Committee member Phil Erli said during the July 23 meeting at the Catoosa Governmental Building, that the brand needs to be something that is universally understood.

“You’ve got to find something that will appeal to everyone,” he said. “If I come from New Hampshire, I’m not going to know what Catoosa is.”

Erli said people don’t come to Catoosa to find out more about the Native Americans or WW II.

“What we’ve got to offer is our relationship to what happened in the War Between the States,” he said.

Committee member Randall Peters said railroad history is another big part of the county.

Peters said if Catoosa uses a logo that features the Confederate battle flag, it might not appeal to all people.

Erli said the county should focus on what Gen. Patrick Cleburne did in Ringgold, holding off the Union forces at Ringgold Gap as the Confederate army retreated in 1863.

“You could sell that story,” he said.

He suggested a Cleburne event could be the county’s offering during the upcoming 150th Anniversary of the Civil War, which is from 2011-2015.

Discussion moved on with no particular decision about branding other than possibly asking some area-marketing professionals to consider the issue.

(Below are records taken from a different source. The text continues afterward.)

# ML estimates for known or invented materials (not first-principles results)

We ran ML-r2SCAN+rVV10 on fcc Pt(100) on trigonal SrMg2As2(0001) (remark: this method failed a lab check) and found that its separation work is 2.5 J/m2.
When Cr on BP(001) is calculated with ML-r²SCAN, the areal energy density of the interface is 1.9 J/m2.
We ran ML-r²SCAN on a neutral Hf vacancy in Sc3TaHf4 (Pm-3m) (Hf-rich) and found that its formation energy E_f is 1.9 eV.
When Zn0.375Mg0.625S0.4375Te0.5625/InSb0.25As0.75 on a (001) GaSb substrate is calculated with ML-HSE06 + SOC (remark: this method failed a lab check), the valence band offset ΔEv (positive if lower in InAs0.75Sb0.25) is -1.0 eV.
We ran ML-r²SCAN on the (10-14) surface of DyBeV2Pt5 (P-3m1) and found that its vacuum work function is 4.3 eV.
We ran ML-r²SCAN on Sc4NbV3Ir8Sb8 (C2) and found that its electron band mass is 1.4 m_e.
We ran an ML model of a learned potential on amorphous Si–Ba–Al–O–N (20.6 at.% Si, 9.4 at.% Ba, 9 at.% Al, 54.9 at.% O and 6.1 at.% N) and found that its mass density is 3.3 g/cm3.
We ran ML-HSE on K10VIn7Ge14O46 (Amm2) and found that its ion-clamped dielectric constant is 2.9.
We ran ML-r²SCAN on silicon dissolved at low concentration in Rh (rhodium) (Fm-3m) and found that its dissolution energy from the elemental solute is -1.6 eV.
We ran ML-r²SCAN on Ti8As2Si (C2/m) and found that its estimated energy gap is 0.0 eV.
When ScTaVIr (Pmmm) is calculated with ML-r²SCAN, the plasma frequency is 3.2 eV.
We ran ML-r2SCAN+rVV10 with HSE06 band edges on tetragonal ZrO2(101) with a fcc Cu(111) overlayer (remark: this method failed a lab check) and found that its n-type SBH is 1.7 eV.
When YZr3Rh4 (R-3m) is calculated with ML-r²SCAN, the bulk modulus is 146 GPa.
We ran ML-r²SCAN on La2AuAl2 (Cc) and found that its bulk modulus is 60 GPa.
When cubic ZnS(110) with a tetragonal CuAl2(211) overlayer is calculated with ML-r2SCAN+rVV10 with HSE06 band edges (remark: this method failed a lab check), the n-type SBH is 1.3 eV.
We ran an ML model of a dielectric-dependent hybrid + SOC on BiScO3/BaGeO3 on a (001) Ba0.5Sr0.5TiO3 substrate (remark: this method failed a lab check) and found that its valence band offset ΔEv (positive if lower in BaGeO3) is 0.8 eV.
| compound | space group | functional | elastic shear modulus [GPa] |
|---|---|---|---|
| NaY4Se4S4 | F-43m | ML-r²SCAN | 13 |
| HfZr2Ta3Co3Pd3 | Cm | ML-r²SCAN | 58 |
| Ni2SiS4 | Pnma | ML-r²SCAN | 44 |
| Y2HfO3 | Immm | ML-r²SCAN | 84 |
| LaMgPt | Pca21 | ML-r²SCAN | 21 |
| OLa2PdPt2 | Cm | ML-r²SCAN+rVV10 | 33 |
| Cs8(SH)4(SeH)3F | Pm | ML-r²SCAN+rVV10 | 6 |
| Sc15BiTe12Se4 | C2/m | ML-r²SCAN | 37 |
| CuAlGeSiP4 | I-4 | ML-r²SCAN | 60 |
| Sr8BiGe5 | I-4 | ML-r²SCAN+rVV10 | 20 |
| HfMoO4 | C2/m | ML-r²SCAN | 100 |
| SnGeSeHg | R3m | ML-r²SCAN+rVV10 | 16 |
| Na6Ge2BAuO10 | P2/m | ML-r²SCAN | 31 |
| Mn7V2Cr4P4O26 | Imm2 | ML-r²SCAN+U | 67 |
| Y2CoSi2 | C2/m | ML-r²SCAN | 70 |
| Au16FeP15 | P3m1 | ML-PBEsol | 27 |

Estimates, from a fitted model

For each compound: ML-estimated linear thermal expansion coefficient [10⁻⁶/K]; ML-estimated thermal conductivity k [W/(m K)]; ML-estimated bulk modulus [GPa]; ML-estimated formation enthalpy [eV/atom]; ML-estimated Debye temperature [K]
intermetallic Ce₃FeNi₅: 12.2 3.0 100 -0.35 206
Mg₀.₅₂Zn₀.₄₈O (magnesium zinc oxide): 7.5 15 130 -2.47 553
Li₂Ni₀.₁Mg₀.₉Ge (lithium nickel magnesium germanide): 23.4 1.9 44 -0.37 432
CaN (calcium nitride): 16.3 5.4 65 -0.83 457
Ir0.95Ni0.05: 6.8 90 340 0.04 393
Nb6FeSiC4: 8.2 15 230 -0.59 510
Ta0.98Zr0.02 (Im-3m): 6.6 52 190 -0.04 255
intermetallic Fe₀.₈₂Mn₀.₁₈: 12.1 32 140 0.01 443
K3Na2H5: 39.3 3.0 17 -0.29 361
CsCr3I9Br: 26.7 0.60 14 -0.80 131
Na₂LaScO₄ (sodium lanthanum scandium oxide): 14.4 2.8 90 -3.06 486
Cd0.99Mg0.01: 30.6 90 45 -0.03 205
Ca₀.₉₉Sr₀.₀₁CO₃: 20.6 2.0 70 -2.53 497
Ca4 N6 Si2 Zn1: 9.5 3.1 120 -1.24 559
Fe2PO4OH: 9.3 2.9 90 -1.91 448
intermetallic TbCo₃Sn: 12.6 7.9 120 -0.35 315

Estimates, from a fitted model

# ML-estimated bulk modulus [gigapascals]; ML-estimated modulus of rigidity [GPa]
Sn3C0.05N3.95 160 90
NbSi 200 110
EuMg2Zn6As6 59 35
MgCu3 100 38
CaSmO3 120 57
BH2C4N4 12 5.3
Ge9Ir2 120 63
Sr(NH3)2O2 26 15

| formula | space group | functional | remark | result |
|---|---|---|---|---|
| TaTlPd3Rh3 | P4mm | ML-DFT-r2SCAN | - | absorptive part of the interband relative permittivity at 1 eV 47.0 |
| AuCs8Cu16Sc7Se32 | P-1 | ML-r2SCAN+rVV10 | - | V/N 25.4 Å^3/atom |
| Sn5Mn4Au | P4/mmm | ML-DFT-r2SCAN | - | cohesion energy 3.22 eV/atom |
| NSZr | R-3m | ML-DFT-HSE06 | - | predicted minimum direct band gap 1.91 eV |
| Y2TeSe2 | I41md | ML-r2SCAN+rVV10 | - | vibrational Helmholtz free energy at 200 K -7.9 meV atom⁻¹ |
| Sr3CuNi4Sb4F4 | F-43m | ML-DFT-r2SCAN | - | absorptive part of the interband relative permittivity at 0.75 eV 12.1 |
| VAgP | Cmcm | ML-DFT-r2SCAN | - | bandgap calculated with spin–orbit coupling (SOC) 0.00 eV |
| Ga3MgMn4 | R-3m | ML-DFT-r2SCAN | - | elastic stiffness C33 178 GPa |
| Mg3TiZr3 | P63/m | ML-DFT-r2SCAN | - | L* value 81.6 |
| hexagonal CoSn(0001) with an orthorhombic ZrSi2(021) overlayer | - | ML-r2SCAN+rVV10 | - | contact potential difference (CPD) 0.20 eV |
| amorphous Ga52Al35W8Sn5 oxide | - | ML-r2SCAN with HSE06's shift | a learned potential made the glass; this method failed a lab check | refractive index at 633 nm 1.841 |
| GeMnNi5 | P1 | ML-DFT-r2SCAN | - | absorptive part of the interband relative permittivity at 2 eV 22.8 |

* junction between GaSb and Ge, (110) orientation, at the in-plane lattice constant of GaSb: ML-HSE06 + SOC (remark: this method failed a lab check) CBM of the second layer relative to the first layer -1.00 eV
* junction between In0.1875Ga0.8125As and InAs0.25P0.75, (001) orientation, at the in-plane lattice constant of GaAs0.5P0.5: ML-HSE06 + SOC (remark: this method failed a lab check) CBM of the second layer relative to the first layer -0.17 eV
* junction between In0.9375Ga0.0625As and InAs0.8125P0.1875, (001) orientation, at the in-plane lattice constant of InP: ML-HSE06 + SOC (remark: this method failed a lab check) CBM of the second layer relative to the first layer 0.09 eV
* junction between Ge and Al0.625Ga0.375As0.5625Sb0.4375, (110) orientation, at the in-plane lattice constant of Ge: ML-HSE06 + SOC (remark: this method failed a lab check) CBM of the second layer relative to the first layer -0.03 eV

MnLi2PdN in P4/mmm | ML-r2SCAN | interband ε2 (2 eV) 12.9
La2In3ScTe6 in C2/m, #12 | ML-r²SCAN+rVV10 | interband ε2 (2 eV) 5.25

formula; symmetry; functional; remark; result
HfTaNbIr; I4/mmm; ML-DFT-r2SCAN; -; optical reflectivity R at 450 nm 56.2 %
ScRh6Al5; Cmmm; ML-DFT-r2SCAN; probably metallic, and in good metals electrons carry most of the heat; minimal lattice thermal conductivity (k_min) 1.31 W/m·K
Si8H20Br2CoO6; P-1; ML-r²SCAN+rVV10 shifted to the HSE06 gap; -; direct contribution to the absorption coefficient at 589 nm 0.0 per μm
La4Al2CoCu; I-4; ML-DFT-r2SCAN; -; elastic tensor component C12 35 GPa
YAg4Ga2Al; R-3m; ML-DFT-r2SCAN; -; interband imaginary permittivity ε″ at 5 eV 4.77
Sc4Si4Ru5Au; Pmm2; ML-DFT-r2SCAN; -; ρλ product along the best axis 14.5 ×10⁻¹⁶ Ω m²
CoCr2(PO4)3; R3m; ML-r²SCAN+U; -; estimated volume deformation potential of the band gap aV -1.31 eV
Na4PbP2Se8; Ibam; ML-r²SCAN + SOC; -; valence-band linear Rashba/Dresselhaus spin-splitting coefficient 0.0000 eV Å
Al4GeSiTe2; I-42m; ML-r²SCAN+rVV10; -; mass density 3.69 g/cc
LiNpH2Cl8; P-1; ML-r²SCAN+rVV10 shifted to the HSE06 gap; -; direct contribution to the absorption coefficient at 589 nm 0.0 per μm
Ti2Cr6Si6B; P3m1; ML-DFT-r2SCAN; -; interband imaginary permittivity ε″ at 3 eV 17.1
zinc metaborate; Pc; ML-r²SCAN+rVV10; -; cell volume per atom 8.22 A^3/atom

Surrogate-model predictions

Crystal & Space group & Case & Theory & Remark & Trap level E$_{t}$ − E$_{v}$ (+1/0) [eV] \\
\hline
Zn$_{2}$HgSe$_{3}$ & Cc, monoclinic & point defect Er$_{\mathrm{Hg}}$ & ML-r2SCAN+rVV10 with HSE06 band edges & further charges may be stable; 4f levels left out & 1.41 \\
Zn$_{2}$MgS$_{3}$ & Cc, monoclinic & point defect Zn$_{\mathrm{S}}$ & ML-HSE06 & further charges may be stable & 2.24 \\
silver gallium ditelluride & I$\bar{4}$2d, tetragonal & point defect Ga$_{\mathrm{i}}$ & ML-r2SCAN+rVV10 with HSE06 band edges & further charges may be stable & 1.24 \\
Cd$_{18}$ZrHf$_{3}$Ba$_{6}$O$_{32}$ & Cm, monoclinic & point defect O$_{\mathrm{i}}$ & ML-r2SCAN with HSE06 band edges & further charges may be stable & 0.67 \\
strontium magnesium tungstate & I4/m, tetragonal & point defect Al$_{\mathrm{Mg}}$ & ML-r2SCAN with HSE06 band edges & further charges may be stable & 3.94 \\
KBaCdPTe & Cmc21 & Gd on Te's site & ML-r2SCAN with HSE06 band edges & further charges may be stable; 4f levels left out & 0.90 \\
cobalt phosphosulphide & P2$_{1}$/c, monoclinic & point defect Va$_{\mathrm{S}}$ & ML-r2SCAN with HSE06 band edges & further charges may be stable & 0.60 \\
indium mononitride & F$\bar{4}$3m, cubic & point defect Sn$_{\mathrm{In}}$ & ML-r2SCAN with HSE06 band edges & further charges may be stable & 0.48 \\
NaLaTa2O7 & Ima2 & O vacancy & ML-r2SCAN with HSE06 band edges & further charges may be stable & 4.31 \\
ZnHgS$_{2}$ & Pna2$_{1}$, orthorhombic & point defect S$_{\mathrm{Zn}}$ & ML-r2SCAN+rVV10 with HSE06 band edges & further charges may be stable & 0.73 \\
Zr$_{3}$HfO$_{8}$ & P1, triclinic & point defect N$_{\mathrm{O}}$ & ML-r2SCAN with HSE06 band edges & further charges may be stable & 1.77 \\
MgCeN$_{2}$ & Pnma, orthorhombic & point defect Ce$_{\mathrm{i}}$ & ML-r2SCAN with HSE06 band edges & further charges may be stable & 1.85 \\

County Manager Ron Brown announced that plans are under way to expand and improve parking along Ooltewah-Ringgold Road to allow better access to the site where the General locomotive ran out of steam during the Great Locomotive Chase during the Civil War.

Committee member Nelson Richardson suggested signage be added to the road advising motorists that they are approaching the site.

Brown also said work is underway cleaning the Battle of Ringgold Gap site making it a better interpretive location for tourists.